Tech's Two Unstoppable Trends

As companies ask for more data from their users, the government asks more of the companies. And nobody's putting up a fight.

The government can read your email. They can read your search history, your chat logs and your file transfers. "They quite literally can watch your ideas form as you type," according to the whistleblower who leaked documents describing the NSA's digital surveillance program to the Washington Post.

The oft-imagined, never confirmed program under which the NSA claims to have "direct access" to the servers of the largest internet companies became real today. And we learned its name: PRISM.

PRISM is a tremendous revelation on its own. But it's also a the finest data point yet in the tech world's most subtle, and significant, convergence of trends. It's confirmation that the government is as eager to access user information, and that companies are as willing to give it to them, as we are to give it away in the first place. It's proof that the companies we trust with our identities are, in a very real way, private data aggregators for intelligence agencies.

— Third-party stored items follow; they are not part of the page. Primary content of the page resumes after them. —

Relaxed surfaces of VAu3Te4 (P-43m)

Miller indices refer to the conventional cell with roughly a = 6.1 Å. A slab's termination, or an adsorbate's site, needn't be the most stable one. Unless it was free, the lattice is the bulk crystal's, which may come from another functional.

A (111) slab (9 Au, 12 Te and 3 V atoms), relaxed in r2SCAN+rVV10 with the first 8 atoms held:
24
Lattice="8.7346 0 0 4.3673 7.5644 0 0 0 23.4747" pbc="T T F"
Au 4.367 0 10.846
Au 2.184 3.782 10.846
Au 6.551 3.782 10.846
Te 2.197 1.269 11.743
Te 6.537 1.269 11.743
Te 4.367 5.027 11.743
Te 8.735 5.043 11.72
V 4.367 2.521 12.629
Te 0 0 6.584
Au 8.735 2.353 7.717
Au 6.405 6.388 7.717
Au 11.064 6.388 7.717
Te 6.566 3.791 8.171
Te 10.903 3.791 8.171
Te 8.735 7.547 8.171
V 8.735 5.043 9.054
Au 2.23 1.287 14.374
Au 6.505 1.287 14.374
Au 4.367 4.99 14.374
V 0 0 14.94
Te 4.367 2.521 15.28
Te 8.735 2.384 15.714
Te 6.432 6.372 15.714
Te 11.037 6.372 15.714

A (100) slab (18 Au, 24 Te and 6 V atoms), relaxed in r2SCAN+rVV10:
48
Lattice="8.7346 0 0 0 8.7346 0 0 0 33.0889" pbc="T T F"
Au 0 0 7.68
Te 4.367 2.442 8.732
Te 4.367 6.292 8.732
Te 0 2.292 8.855
Te 0 6.443 8.855
Au 2.246 2.191 10.334
Au 6.489 2.191 10.334
Au 2.246 6.543 10.334
Au 6.489 6.543 10.334
V 0 0 10.405
V 4.367 4.367 10.421
Te 2.17 0 11.867
Te 6.565 0 11.867
Te 2.166 4.367 11.931
Te 6.568 4.367 11.931
Au 0 0 13.439
Au 4.367 4.367 13.45
Te 0 2.171 14.998
Te 4.367 2.208 15.022
Te 4.367 6.527 15.022
Te 0 6.563 14.998
V 0 0 16.531
Au 2.177 2.19 16.544
Au 6.558 2.19 16.544
Au 2.177 6.544 16.544
Au 6.558 6.544 16.544
V 4.367 4.367 16.557
Te 2.16 0 18.067
Te 6.575 0 18.067
Te 2.196 4.367 18.091
Te 6.539 4.367 18.091
Au 0 0 19.639
Au 4.367 4.367 19.65
Te 0 2.201 21.158
Te 4.367 2.198 21.222
Te 0 6.534 21.158
Te 4.367 6.537 21.222
V 0 0 22.668
V 4.367 4.367 22.684
Au 2.176 2.122 22.755
Au 6.559 2.122 22.755
Au 2.176 6.613 22.755
Au 6.559 6.613 22.755
Te 2.075 4.367 24.234
Te 6.659 4.367 24.234
Te 1.925 0 24.357
Te 6.81 0 24.357
Au 4.367 4.367 25.409

A (211) slab (15 Au, 20 Te and 5 V atoms), relaxed in r2SCAN+rVV10 with the first 16 atoms held:
40
Lattice="8.7346 0 0 0 10.6977 0 0 0 25.9066" pbc="T T F"
Te 4.367 6.246 11.046
V 0 3.566 11.062
Te 0 6.223 11.062
Au 4.367 8.915 11.062
Au 2.184 1.783 12.323
Au 6.551 1.783 12.323
Te 2.197 9.812 12.331
Te 6.537 9.812 12.331
V 4.367 0 13.584
Te 0 2.68 13.568
Te 4.367 2.658 13.584
Au 0 5.349 13.584
Au 2.184 8.915 14.844
Au 6.551 8.915 14.844
Te 2.17 6.246 14.852
Te 6.565 6.246 14.852
Te 0 10.323 7.037
Te 2.433 6.26 7.202
Te 6.302 6.26 7.202
Au 2.013 8.806 7.733
Au 6.722 8.806 7.733
Te 4.367 9.833 8.539
V 4.367 7.196 8.574
Au 0 1.483 8.864
Au 2.166 5.398 9.71
Au 6.568 5.398 9.71
Te 2.139 2.696 9.805
Te 6.595 2.696 9.805
Te 0 10.003 15.923
V 0 7.184 16.047
Au 4.367 1.729 16.068
Te 4.367 9.792 16.094
V 4.367 4.033 17.423
Au 2.14 5.562 17.41
Au 6.595 5.562 17.41
Te 2.268 2.684 17.673
Te 6.466 2.684 17.673
Au 0 8.868 18.218
Te 0 6.349 18.744
Te 4.367 5.991 19.006

A (221) slab (15 Au, 20 Te and 5 V atoms), relaxed in r2SCAN+rVV10 with the first 14 atoms held:
40
Lattice="8.7346 0 0 4.3673 13.1019 0 0 0 24.8279" pbc="T T F"
V 8.735 2.912 10.873
Au 6.551 9.463 10.873
Au 10.918 9.463 10.873
Te 4.367 10.914 11.372
Te 8.735 10.905 11.398
Au 8.735 5.823 11.902
Te 6.565 7.288 12.42
Te 10.905 7.288 12.42
Au 2.184 2.184 12.932
Au 6.551 2.184 12.932
V 8.735 8.735 12.932
Te 8.735 3.635 13.43
Te 4.367 3.626 13.456
Au 8.735 11.646 13.961
Te 4.367 11.952 7.223
Te 4.367 4.651 7.768
Au 4.367 7.207 8.325
Te 6.49 8.797 8.273
Te 10.979 8.797 8.273
V 4.367 10.101 8.881
Au 2.335 3.825 9.179
Au 6.4 3.825 9.179
Te 8.735 5.071 9.34
Au 4.367 13.036 9.635
Te 2.124 1.469 10.334
Te 6.611 1.469 10.334
V 4.367 1.278 14.521
Te 6.429 13.044 14.477
Te 11.041 13.044 14.477
Au 6.453 8.14 14.907
Au 11.017 8.14 14.907
Te 8.735 9.428 15.457
V 4.367 6.491 15.674
Au 4.367 3.651 16.195
Te 4.367 8.912 16.433
Te 2.269 5.498 16.532
Te 6.466 5.498 16.532
Au 2.853 1.035 16.715
Au 5.882 1.035 16.715
Te 4.367 2.149 18.525

A (311) slab (18 Au, 24 Te and 6 V atoms), relaxed in r2SCAN+rVV10 with the first 20 atoms held:
48
Lattice="8.7346 0 0 4.3673 14.4847 0 0 0 25.7216" pbc="T T F"
Te 2.17 4.613 11.004
Te 6.565 4.613 11.004
Te 4.367 11.835 10.993
Te 8.735 11.859 10.981
Au 4.367 0 11.461
Au 2.184 7.242 11.461
Au 6.551 7.242 11.461
V 8.735 5.267 12.392
Te 4.367 7.909 12.843
Te 2.197 0.663 12.867
Te 6.537 0.663 12.867
Te 8.735 7.884 12.855
Au 2.184 3.292 13.323
Au 6.551 3.292 13.323
Au 4.367 10.534 13.323
V 4.367 1.317 14.255
Te 4.367 3.934 14.717
Te 8.735 3.959 14.705
Te 6.537 11.197 14.729
Te 10.932 11.197 14.729
Te 6.785 12.614 7.198
Te 10.684 12.614 7.198
Te 8.735 2.113 7.743
Au 2.051 0.54 8.174
Au 6.684 0.54 8.174
Au 4.367 8.022 8.152
V 8.735 13.278 8.717
Te 4.367 1.413 9.186
Te 6.659 8.629 9.165
Te 10.811 8.629 9.165
Au 6.533 11.297 9.504
Au 10.936 11.297 9.504
Au 8.735 3.647 9.853
V 4.367 9.265 10.577
Au 8.735 6.56 15.148
Au 6.512 13.869 15.201
Au 10.957 13.869 15.201
V 4.367 11.919 16.077
Te 8.735 14.315 16.638
Te 4.367 14.379 16.715
Au 4.367 2.393 16.786
V 8.735 8.679 16.783
Te 6.689 7.229 16.964
Te 10.78 7.229 16.964
Au 6.396 10.008 17.122
Au 11.073 10.008 17.122
Te 4.367 11.028 18.471
Te 8.735 10.304 18.677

Every year Facebook, Google, Microsoft, and a host of other companies, large and small, new and old, demand more and more data from us. Whether it's Google aggressively lobbying to pad our already horrifying Search dossiers with social networking data and literally wearable computers, or Facebook transitioning from a service that doesn't just host the information we consciously give it but rebroadcasts our actions for the world to see, the pattern is obvious to anyone who lives online: internet companies want to know everything, and often all they have to do is ask.

What was less obvious to the average customer was that the government's appetite for our data is at least as voracious Google's and Facebook's, and its goals, while different, are just as specific.

The tiny $20 million program budget listed in the leaked documents speaks to just how unstoppable PRISM-like programs are; judging from the limited evidence we have, this was neither a major technological undertaking for the government ($20 million would get the NSA nowhere on a true mass-monitoring project unless it had help from the companies it's monitoring) nor a public fight. Google has raised a vague stink; Twitter, which was not listed but hasn't responded to the reports yet, has made a point of fighting the government in a few high profile cases. But if the tech giants wanted to put up an all-or-nothing fight, it would be in their interest to make it a public one. In other words, we would know.

The companies that have responded to requests for comment have so far offered varied, incomplete and very carefully worded denials, denying specific details about PRISM rather than offering full-throated denunciations of secret government cooperation. Even the most adamant denials suggest greater cooperation with the government than most people are aware of.

But what other strategy do they have? This program, despite the leak, is still "secret," and unless more information about it comes to light — and keeps coming to light, until the program is fully illuminated — they can depend on the public to do what it's almost always done when faced with evidence of large-scale government surveillance: to forget about it.